Look through the material below. Return exactly the lines from the one with "Formula & Space" through the one with "hafnium vanadium sulfide", both included.

┌────────

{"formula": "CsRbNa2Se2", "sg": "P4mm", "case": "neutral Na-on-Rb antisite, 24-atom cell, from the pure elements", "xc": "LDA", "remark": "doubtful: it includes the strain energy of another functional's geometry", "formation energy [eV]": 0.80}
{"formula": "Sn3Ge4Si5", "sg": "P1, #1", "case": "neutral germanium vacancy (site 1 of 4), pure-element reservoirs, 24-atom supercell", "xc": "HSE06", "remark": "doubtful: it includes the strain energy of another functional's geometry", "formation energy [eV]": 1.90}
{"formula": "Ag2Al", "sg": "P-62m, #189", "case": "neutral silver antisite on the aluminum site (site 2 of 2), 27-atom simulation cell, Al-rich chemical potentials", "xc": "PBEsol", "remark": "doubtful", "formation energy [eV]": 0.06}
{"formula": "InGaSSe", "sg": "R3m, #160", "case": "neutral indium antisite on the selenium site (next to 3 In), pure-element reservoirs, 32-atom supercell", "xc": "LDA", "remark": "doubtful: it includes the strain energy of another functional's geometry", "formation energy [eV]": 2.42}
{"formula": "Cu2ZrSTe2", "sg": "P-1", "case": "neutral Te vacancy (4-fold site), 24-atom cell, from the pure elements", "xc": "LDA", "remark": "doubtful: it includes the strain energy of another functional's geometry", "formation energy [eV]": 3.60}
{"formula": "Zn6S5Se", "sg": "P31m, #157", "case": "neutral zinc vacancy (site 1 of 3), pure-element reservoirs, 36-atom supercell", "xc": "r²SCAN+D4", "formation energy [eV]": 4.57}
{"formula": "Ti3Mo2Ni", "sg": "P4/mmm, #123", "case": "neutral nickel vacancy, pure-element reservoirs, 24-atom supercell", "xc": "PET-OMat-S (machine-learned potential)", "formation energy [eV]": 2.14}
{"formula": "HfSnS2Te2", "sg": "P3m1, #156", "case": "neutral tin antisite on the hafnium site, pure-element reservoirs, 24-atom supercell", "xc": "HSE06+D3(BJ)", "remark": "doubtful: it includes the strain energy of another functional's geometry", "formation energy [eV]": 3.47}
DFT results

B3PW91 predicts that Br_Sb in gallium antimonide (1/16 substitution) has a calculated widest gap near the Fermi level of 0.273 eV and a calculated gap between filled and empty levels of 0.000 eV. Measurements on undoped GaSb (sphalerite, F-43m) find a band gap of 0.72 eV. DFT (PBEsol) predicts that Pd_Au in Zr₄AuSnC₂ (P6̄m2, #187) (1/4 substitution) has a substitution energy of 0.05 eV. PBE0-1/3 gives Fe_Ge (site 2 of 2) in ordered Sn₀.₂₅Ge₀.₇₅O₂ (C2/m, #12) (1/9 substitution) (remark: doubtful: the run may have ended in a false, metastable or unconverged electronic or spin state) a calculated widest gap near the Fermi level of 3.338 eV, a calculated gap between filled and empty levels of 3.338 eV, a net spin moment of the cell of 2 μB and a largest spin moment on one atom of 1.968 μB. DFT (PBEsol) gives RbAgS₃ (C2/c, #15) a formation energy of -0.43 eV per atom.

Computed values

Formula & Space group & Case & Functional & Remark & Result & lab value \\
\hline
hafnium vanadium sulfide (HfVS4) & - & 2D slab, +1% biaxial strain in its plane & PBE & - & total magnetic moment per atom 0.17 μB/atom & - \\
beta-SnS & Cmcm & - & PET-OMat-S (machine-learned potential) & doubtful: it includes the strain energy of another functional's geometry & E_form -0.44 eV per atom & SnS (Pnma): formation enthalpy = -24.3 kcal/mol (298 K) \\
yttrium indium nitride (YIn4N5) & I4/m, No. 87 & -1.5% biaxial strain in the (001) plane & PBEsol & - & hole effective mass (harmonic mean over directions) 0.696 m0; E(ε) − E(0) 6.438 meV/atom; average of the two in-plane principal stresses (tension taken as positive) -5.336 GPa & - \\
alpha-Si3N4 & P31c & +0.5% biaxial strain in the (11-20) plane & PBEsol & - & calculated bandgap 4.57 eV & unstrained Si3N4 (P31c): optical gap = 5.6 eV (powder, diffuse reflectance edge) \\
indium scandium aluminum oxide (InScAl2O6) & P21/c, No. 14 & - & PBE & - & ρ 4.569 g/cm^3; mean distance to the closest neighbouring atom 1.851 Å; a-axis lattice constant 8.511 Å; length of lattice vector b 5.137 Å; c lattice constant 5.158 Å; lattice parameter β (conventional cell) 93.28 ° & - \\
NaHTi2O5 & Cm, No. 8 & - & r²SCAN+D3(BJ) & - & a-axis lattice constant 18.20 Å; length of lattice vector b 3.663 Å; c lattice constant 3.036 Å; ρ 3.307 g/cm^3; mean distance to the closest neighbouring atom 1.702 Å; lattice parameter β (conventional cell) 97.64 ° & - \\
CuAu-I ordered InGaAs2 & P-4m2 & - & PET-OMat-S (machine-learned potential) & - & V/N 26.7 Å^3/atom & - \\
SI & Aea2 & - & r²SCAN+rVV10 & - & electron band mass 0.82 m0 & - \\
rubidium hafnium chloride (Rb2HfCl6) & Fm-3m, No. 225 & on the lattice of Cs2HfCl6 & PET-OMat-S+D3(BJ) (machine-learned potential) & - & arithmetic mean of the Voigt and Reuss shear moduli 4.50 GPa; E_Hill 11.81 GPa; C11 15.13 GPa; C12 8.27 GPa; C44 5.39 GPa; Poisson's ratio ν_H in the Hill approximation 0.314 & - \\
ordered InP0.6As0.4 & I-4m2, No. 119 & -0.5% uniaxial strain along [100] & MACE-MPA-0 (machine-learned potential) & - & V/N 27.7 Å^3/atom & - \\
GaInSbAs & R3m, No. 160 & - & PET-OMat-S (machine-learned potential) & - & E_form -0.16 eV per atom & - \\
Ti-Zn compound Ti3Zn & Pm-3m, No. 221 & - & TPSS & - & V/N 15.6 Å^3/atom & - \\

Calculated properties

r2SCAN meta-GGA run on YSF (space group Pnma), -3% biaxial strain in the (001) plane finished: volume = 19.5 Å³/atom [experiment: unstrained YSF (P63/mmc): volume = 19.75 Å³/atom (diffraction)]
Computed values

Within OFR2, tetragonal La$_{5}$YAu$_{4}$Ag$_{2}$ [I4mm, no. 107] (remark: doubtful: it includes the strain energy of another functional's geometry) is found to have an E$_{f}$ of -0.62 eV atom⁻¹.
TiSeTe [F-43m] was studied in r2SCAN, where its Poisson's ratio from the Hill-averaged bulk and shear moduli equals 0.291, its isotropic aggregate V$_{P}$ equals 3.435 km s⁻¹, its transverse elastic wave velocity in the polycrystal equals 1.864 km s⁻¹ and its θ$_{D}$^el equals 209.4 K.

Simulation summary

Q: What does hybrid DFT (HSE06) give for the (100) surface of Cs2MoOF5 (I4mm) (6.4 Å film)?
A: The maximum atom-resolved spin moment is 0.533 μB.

└────────

ANSWER FOR THIS EXERCISE:
Formula & Space group & Case & Functional & Remark & Result & lab value \\
\hline
hafnium vanadium sulfide (HfVS4) & - & 2D slab, +1% biaxial strain in its plane & PBE & - & total magnetic moment per atom 0.17 μB/atom & - \\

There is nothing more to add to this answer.